The bitcoin market now exceeds $1 trillion with its price rising tenfold in a year, but focus is shifting towards the massive power requirements needed to sustain the online currency.
Here are some questions and answers about bitcoin:
How much energy does it consume?
Total energy consumed by the bitcoin mining process could reach 128 TWh (terawatt-hours) this year, according to the Cambridge Bitcoin Electricity Consumption Index (CBECI), which is compiled by Cambridge University researchers.
That is 0.6 percent of the world’s total electricity production, or more than the entire consumption of Norway.
“These numbers can appear large when compared to medium-sized countries or emerging technologies like electric vehicles (80 TWh in 2019), but small when compared to other end-uses,” such as air conditioning and fans, said International Energy Agency analyst George Kamiya.
Google’s entire operation consumed 12.2 TWh in 2019 and all the data centers in the world, excluding those that mine bitcoin, jointly consume around 200 TWh annually.
Economist Alex de Vries, who put together one of the first indices on the subject in 2016, is even more pessimistic.
He believes that the recent rise in bitcoin’s price will intensify its use and drive its energy consumption beyond that of all other data centers combined.
Why is bitcoin so energy intensive?
The promise of a juicy reward has fueled the rise in giant data centers dedicated to bitcoin.
Bitcoins are earned by people in the network called “miners”, who solve deliberately complicated equations using brute force processing power, under the so-called “proof of work” protocol.
The protocol is designed to maintain network integrity, ensuring a stable supply of the currency by making the calculations more difficult when many people are mining, and easier when few miners are at work.
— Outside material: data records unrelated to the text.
r²SCAN0 predicts that Sb_Ge in Ag2MgGeS4 (Pmn2_1) (1-in-4 replacement) (remark: doubtful) has a calculated widest gap near the Fermi level of 1.711 eV. SOGGA gives TaTi5N6 (0 1 0) (C2/m) (film thickness 13.5 Å) (remark: doubtful: it includes the strain energy of another functional's geometry) a surface energy of 2.85 J/m2. r2SCAN predicts that GeO2 (I-4) has a lattice constant a of 9.017 Å and a lattice constant c of 5.051 Å. r2SCAN gives Ga_Cu (site 2 of 3) in η2-CuAl (C2/m) (with 10% gallium) a density of states within about 0.4 eV of the Fermi level of 0.215 states/eV per atom. PBEsol predicts that In2Sc3Se6 (0 1 0) (C2/m) (film thickness 17.3 Å) has a surface energy of 0.79 J/m2. PBEsol+DMFT gives GaTi3O (1 1 0) (Cmcm) (film thickness 5.9 Å) a largest lasting moment of a d shell in the paramagnet of 0.426 μB, a largest instantaneous moment of a d shell of 1.663 μB and a mass enhancement of the quasiparticles of 1.323. r2SCAN gives neutral C_i in PdBaP (P2_13) (24 atoms/cell) a density of states within about 0.4 eV of the Fermi level of 0.422 states/eV per atom. HSE06 gives Mg_In in InAu6 (P4/mmm) (1-in-4 replacement) (remark: doubtful: it includes the strain energy of another functional's geometry) a substitution energy of -1.13 eV. HLE17 predicts that a neutral Se vacancy (next to 1 Hf and 2 Ta) in Hf3TaS2Se6 (P2/m) (36-atom cell) has a density of states within about 0.4 eV of the Fermi level of 0.273 states/eV per atom. r2SCAN gives Cu2AgCa2 (0 1 0) (C2/c) (film thickness 8.4 Å) a work function of 3.10 eV. PBEsol gives Bi2SrLi4 (11-20) (R-3m) (film thickness 9.5 Å) a surface energy of 0.63 J/m2. r2SCAN predicts that Ti_Si in fluorite-type CoSi2 (Fm-3m) (1-in-16 replacement) has a density of states within about 0.4 eV of the Fermi level of 0.385 states/eV per atom. PBEsol predicts that Sn substituting for Ca in titanite-type CaGe2O5 (C2/c) (1 in 4) has a calculated widest gap near the Fermi level of 1.880 eV and a calculated gap between filled and empty levels of 1.880 eV. HSE06 predicts that neutral S_i in Hg4S2SeTe (Pmm2) (supercell size: 32 atoms, reference: pure elements) (remark: doubtful: it includes the strain energy of another functional's geometry) has a formation energy of 1.03 eV. PET-OMat-S (machine-learned potential) predicts that LaB2C (R-3m) has a shear modulus (Hill average) of 102.7 GPa, a Young's modulus (Hill average) of 248.4 GPa, an elastic constant C11 of 326.9 GPa, an elastic constant C12 of 63.76 GPa, an elastic constant C13 of 65.10 GPa and an elastic constant C33 of 250.1 GPa. HSE06 gives Co2NiPt7Cu6 (P1) a calculated band gap of 0.00 eV. r2SCAN predicts that Al4Ag2Ni (1 0 0) (I4mm) (film thickness 7.1 Å) (remark: doubtful: the cells may differ in a second way, such as a distortion that only some of them made, so their differences needn't come from the stated change) has a work function of 4.26 eV. r2SCAN predicts that Sc3SeS2 (C2/m) has a volume of 18.7 Å³/atom. r2SCAN gives neutral v_Mo in Mo2FeKO8 (P-3) (36 atoms/cell) (remark: doubtful: two programs disagree under PBEsol) a net spin moment of the cell of 15 μB. r²SCAN+SOC gives a neutral Zn interstitial in Y4Au3Zn (Pmm2) (32-atom cell) a density of states within about 0.4 eV of the Fermi level of 0.687 states/eV per atom. HSE06 gives YLaGe3 (Cmcm) a density of states within about 0.2 eV of the Fermi level of 0.437 states/eV per atom. HSE06+D3(BJ) predicts that a 2D sheet of Pd2GeO6 (C2/m) (1 monolayer) has a mean electron effective mass of 1.30 m_e. PET-OMat-S (machine-learned potential) gives FeTaZr2 (P4mm) a bulk modulus of 114 GPa. HSE06 gives neutral Ga_i in GaZrSe (P4/nmm) (24 atoms/cell) a density of states within about 0.4 eV of the Fermi level of 0.190 states/eV per atom.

Simulation summary

Sr2ZrFeO6 in Fm-3m, -1.6% uniaxial strain along [110] by DFT (PBE) -> magnetic moment 0.2 μB/atom
rutile-type silicon dioxide, +1.5% strain applied along the [100] axis by GW (G₀W₀@PBE) -> calculated smallest valence-to-conduction band gap at the same k-point 7.827 eV [lab value: unstrained SiO2 (P42/mnm): optical gap = 8.75 eV (single crystal, 290 K, optical absorption threshold)]
GeSc₂SeTe₃, two-dimensional structure by PW91 (remark: doubtful) -> work function 4.9 eV
FeBr₂ (ferrous bromide), two-dimensional structure, both in-plane lattice constants changed by +1% by DFT (PBEsol) -> work function 5.2 eV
Simulation summary

| Formula | Symmetry | Case | Method | Remark | Result |
|---|---|---|---|---|---|
| Li2Nb2Se3S | P3m1 | (11-20) surface, 6.9 Å film | DFT (r2SCAN) | doubtful: the gap is so narrow that the bands may be crossed or inverted | calculated band-gap energy 0.05 eV |
| Sc4Rh2AuCu | R-3m | (10-10) surface, 5.3 Å film | hybrid DFT (HSE06) | doubtful: it includes the strain energy of another functional's geometry | surface energy 1.51 J m⁻² |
Calculated properties

Ti4GaN2S [P-6m2, hexagonal], at the lattice parameters of Ti4GaC2S by r²SCAN → density of states within about 0.2 eV of the Fermi level 0.535 states/eV per atom
HfO2 [Pnma] by PBEsol → lowest optical phonon at the zone centre (negative if imaginary) 50.51 cm⁻¹, mean lattice thermal conductivity at 300 K 14.75 W/(m K), mean lattice thermal conductivity at 300 K with a single isotope of each element 14.81 W/(m K); vs experiment: HfO2 (phase not stated): thermal conductivity = 1.7 W/(m K) (298 K, typical insulator ceramic, specific gravity 9.0)
Ca2AuBi [Immm, orthorhombic] by PBEsol+D3(BJ) → calculated band gap 0.0 eV
Pt5AlGe [P4/mmm] by HSE06 → formation energy -0.7 eV/atom
LaYSc2Au4Si4 [C2/m, monoclinic] by PET-OMAD-S (machine-learned potential) (remark: without LO-TO splitting) → highest zone-center phonon frequency 351 cm-1
BaScLiSSe2 [Cmcm, orthorhombic], ε_biax = +2% in the (100) plane by PBEsol → energy relative to the unstrained cell 5.886 meV/atom, mean in-plane stress, positive in tension 2.038 GPa
ordered Mg0.2Zn0.8Se0.8Te0.2 [Imm2, orthorhombic] by r²SCAN → lowest optical phonon at the zone centre (negative if imaginary) 42.21 cm⁻¹, mean lattice thermal conductivity at 300 K 9.708 W/(m K), mean lattice thermal conductivity at 300 K with a single isotope of each element 10.15 W/(m K)
LuScCu2O2Te2 [P4mm, tetragonal] by MS2 (remark: doubtful: it includes the strain energy of another functional's geometry) → formation energy -1.8 eV/atom
Rb5AuI4 [I4/mmm, tetragonal], ε_biax = +1.5% in the (001) plane by optPBE-vdW → energy relative to the unstrained cell 1.964 meV/atom, mean in-plane stress, positive in tension 0.416 GPa
CoAuIn4 [P4/mmm, tetragonal] by PET-OMat-S (machine-learned potential) → shear modulus (Hill average) 22.01 GPa, Young's modulus (Hill average) 60.04 GPa, elastic constant C11 100.6 GPa, elastic constant C12 61.16 GPa, elastic constant C13 58.04 GPa, elastic constant C33 105.2 GPa
La3ZnIn2 [P4/mmm, tetragonal] by PET-MAD-S 1.6 (machine-learned potential) → bulk modulus 41 GPa
Na2PbHgCl6 [R3, rhombohedral], ε_[1-100] = -1.5%, uniaxial by MACE-MPA-0 (machine-learned potential) → energy relative to the unstrained cell 0.375 meV/atom, uniaxial stress, positive in tension -0.291 GPa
DFT results

CsCl-type YTl, r2SCAN-optimized geometry / r²SCAN / ballistic conductance per area (across the (001) plane) 0.378 ×10¹⁵ S/m² / ballistic conductance per area (across the (110) plane) 0.400 ×10¹⁵ S/m² / ballistic conductance per area (across the (111) plane) 0.396 ×10¹⁵ S/m²
fluorinated β-Ga2O3(010), with 2.9 terminal F and 8.7 bridging F per nm², etch step HBr(g) → Br (on 1 Ga) + H (on 1 O) (HBr splitting its H-Br bond, starting over Ga and O), 1.37 nm² cell / transition-state theory on r²SCAN+rVV10 (remark: not checked against measurements; the surface is metastable, as it has a lower form) / log10 of the rate of crossing the barrier in s⁻¹ (from the gas at 1 Torr, per free site, 600 °C) 4.0 / log10 of the rate constant of crossing the barrier in s⁻¹ (from the adsorbed state, 25 °C) 5.3 / log10 of the rate constant of crossing the barrier in s⁻¹ (from the adsorbed state, 250 °C) 8.4 / log10 of the rate constant of crossing the barrier in s⁻¹ (from the adsorbed state, 600 °C) 10.1
ALD surface step BH₃* + Cl* → BH₂* + HCl* on Rh(111) with 6.0 nm⁻² of preadsorbed Cl, periodic surface cell of 1.01 square nanometres / rev-vdW-DF2 (remark: this method missed its lab check on clean surfaces' barriers; the barrier may be too high, as the path starts above the reactants' lowest state; the layer rearranges into a higher form than its reference, and a lower one may exist; only an estimate, as no saddle converged) / activation barrier from the separately adsorbed reactants 1.13 eV / reverse activation barrier from the separately adsorbed products 0.82 eV
a-InGaZnO (In:Ga:Zn = 2:2:1), O atom (neighbours Ga at 1.94 Å (which has 5 O), In at 2.05 Å (4 O), In at 2.17 Å (6 O), In at 2.34 Å (6 O)), quenched, defect-free, sample ID 7 / r²SCAN ΔSCF (remark: not checked against measurements; a learned potential made the glass) / core-level O 1s binding-energy shift (relative to its element's mean in the defect-free film) 0.46 eV
InFI⁻ + I dissociation channel of electron attachment to an isolated InFI₂ molecule / PBE0-D3(BJ)//ωB97X-D3(BJ) (remark: not checked against measurements) / thermochemical threshold energy at 0 K -0.60 eV
Ru (0001), bare, pinacolborane adsorbed, 1.01 nm² periodic slab model / optB88-vdW//r²SCAN+rVV10 (remark: not checked against measurements) / molecular adsorption energy (negative if bound) -0.59 eV
platinum dialuminide (Fm-3m), Fᵢ defect, F incorporated from HF with loss of H₂, at its preferred site coordinated to 2 Al and 1 Pt / PBEsol on rescaled r²SCAN geometries (remark: not checked against measurements; a lower, broken-up form of the interstitial isn't counted) / solution energy (without zero-point energy) 1.33 eV / solution energy (with zero-point energy from r2SCAN) 1.27 eV
C36 NbZn2 (P63/mmc), r2SCAN structure / r²SCAN + Boltzmann transport with a constant mean free path (remark: this method missed its lab check; the mean Hall coefficient's sign depends on the scattering that is assumed; the bands' parts of the mean Hall coefficient nearly cancel, so unequal scattering could change even its sign) / ordinary weak-field Hall coefficient at 295 K (negative if electron-like) (field along a) 6.34 ×10⁻¹⁰ m³/C / ordinary weak-field Hall coefficient at 295 K (negative if electron-like) (field along c) -1.64 ×10⁻¹⁰ m³/C / ordinary weak-field Hall coefficient at 295 K (negative if electron-like) (averaged over directions) 3.68 ×10⁻¹⁰ m³/C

The system is designed so that around every 10 minutes, the network awards some bitcoin to those who have successfully cracked the puzzle.
“Proof of work” was one of the founding principles of the best-known cryptocurrency, created in 2008 by an anonymous person or group that wanted a decentralized digital currency.
“If you have new machines that are more efficient, you’re going to use more machines” to corner a larger share of the mining market, said Michel Rauchs, who led the team that created the CBECI.
With the price of bitcoin now running at more than $55,000, miners are running at full capacity.
Bitcoin struck an all-time peak at $61,742 last Saturday on feverish investor demand
What is the environmental impact?
Bitcoin advocates say that rapid development of renewable energy in the power plant sectors means that the currency has a moderate effect on the environment.
But researchers at the University of New Mexico estimated in 2019, before the recent price takeoff, that every dollar of value created by bitcoin generated 49 cents of health and environmental damage in the United States.